Private investors halt Lloyds bid to withdraw high-rate bonds

Lloyds Banking Group
Lloyds had argued it should be allowed to cash in the ECNs because they had not been counted as part of its capital cushion during its stress tests. Photograph: Reuters

Tens of thousands of private investors have secured a victory over Lloyds Banking Group which has been prevented by a high court judge from withdrawing bonds which paid high rates of interest.

The bailed-out bank had hoped to save £200m a year in interest payments by forcing holders of the bonds – which paid rates of between 6% and 16% – to receive no more than the face value of the bonds.

The bank intends to appeal against the decision, which was led by activist Mark Taber, who was also involved in securing better terms for holders of bonds in Co-operative Bank during its crisis in 2013.

The decision comes as the government presses on with its plan to further reduce its stake in Lloyds. It has cut its stake from 43% to below 19% and is preparing an offering of shares for retail investors in the next 12 months.

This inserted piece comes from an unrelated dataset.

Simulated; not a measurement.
{"formula": "MgNiP2O7", "space_group": "C2", "property": "refractive index and optical absorption", "method": {"name": "r²SCAN+U by independent particles, moved to HSE06's gap, without excitons, local fields, phonons or spin–orbit coupling", "program": "dft", "known_error": "We have no test on magnets, and in our tests on 54 other crystals with direct gaps over 1.2 eV, it missed the refractive index measured below the gap by 3% on average."}, "notes": ["In a magnet one shift for all transitions is crude, and those within an ion's own shell, which colour many such crystals, are missing.", "The onsets share the error of HSE06's gap. In our tests on 44 magnetic insulators of 3d metals, HSE06 missed the measured gap, mostly an edge of absorption, by 0.7 eV on average, and was usually too wide.", "The remaining notes are on the crystal's structure and ground state.", "In our tests on oxides of divalent Mn or Ni, the gap in r²SCAN with a U was mostly too narrow, by up to 1.8 eV.", "r²SCAN+U can choose the wrong magnetic order, or give one to a crystal that really has none."], "values": {"refractive_index_at_long_wavelengths": 1.67, "electronic_permittivity": 2.79, "refractive_index_at_589_nm": 1.68, "birefringence_at_long_wavelengths": 0.01, "birefringence_at_589_nm": 0.01, "abbe_number": 70, "onset_of_direct_absorption_at_1_per_μm_eV": 5.71, "onset_above_band_gap_eV": 0.03, "onset_of_direct_absorption_at_10_per_μm_eV": 6.32, "direct_absorption_at_589_nm_per_μm": 0, "efficiency_of_an_ideal_solar_cell_0.5_μm_thick_by_direct_absorption_percent": 0.0}, "structure": {"cell": {"a": 6.447, "b": 8.27, "c": 4.492, "beta": 103.3}, "sites": [["Mg", "2a", 0, 0, 0], ["Ni", "2a", 0, 0.3738, 0], ["P", "4c", 0.2197, 0.692, 0.4071], ["O", "2b", 0, 0.709, 0.5], ["O", "4c", 0.12, 0.1868, 0.2853], ["O", "4c", 0.2217, 0.5372, 0.2256], ["O", "4c", 0.2332, 0.8433, 0.2179]], "relaxed_in": "r²SCAN+U (U = 2.4 eV on Ni)", "starting_structure": "a calculated one from the Materials Project"}, "ground_state": {"method": "r²SCAN+U", "program": "dft", "energy_above_hull_meV_per_atom": 7, "magnetic_order": "antiferromagnetic"}, "notes_on_the_results": {"notes": ["Every transition is moved up by 1.25 eV, which makes the least direct gap 5.71 eV, as in HSE06. The band gap in HSE06 is 5.68 eV, and without phonons nothing is absorbed between the two.", "The transition across r²SCAN+U's least direct gap is weak: its Kane energy 2|p|²/m is 0.01 eV, as a mean over polarisations. No transition at that point up to 3.0 eV higher has a mean Kane energy of 1 eV.", "Some polarisation reaches 1 per μm at 5.71 eV, and at 5.93 eV all of them do, a spread of 0.22 eV.", "Up to 13 eV, the mean ε₂, smoothed, has peaks of 0.61 at 6.4 eV, 0.64 at 7.2 eV and 3.6 at 11.6 eV."]}, "run_times": {"this_property": ["HSE06 single point with band energies (22 atoms, 30 k-points, bands at 2 k-points, spin-polarised): 4.2 min on 16 vCPUs (AMD EPYC).", "r²SCAN+U single point with independent-particle optics, 2 runs (22 atoms, 180 k-points, spin-polarised): 64 s (1 k-point for the optics, 45 empty bands) and 20 min (66 empty bands) on 16 vCPUs (AMD EPYC).", "Together these used 6.7 vCPU-hours."]}}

The court ruling relates to enhanced capital notes (ECNs) issued by Lloyds in 2009 and, Taber said, used to help the bank avoid taken part in the government’s asset protection scheme which was set up to insure risky loans issued before the crisis. At the time £8bn worth of bonds were issued by Lloyds although £5bn worth held by big City investors were exchanged for other bonds last year. Of the remaining £3bn, Lloyds had wanted to redeem £700m.

Lloyds argued it should be allowed to cash in the ECNs because they had not been counted as part of its capital cushion during stress tests by the Bank of England in December. However, the judge said this did not count as a disqualification event as the ECNs might count as capital in the future.

“The group is disappointed with the decision and has sought permission to appeal to the court of appeal,” Lloyds said.

“In the event that the group is unsuccessful in the appeal the opportunity to refinance these high coupon securities, with an associated benefit of [approximately] £200m per annum for the next five years, would be foregone,” the bank added.

Taber, who said more than 100,000 retail investors had bought the ECNs in 2009, said: “I think Lloyds should take the decision on the chin.”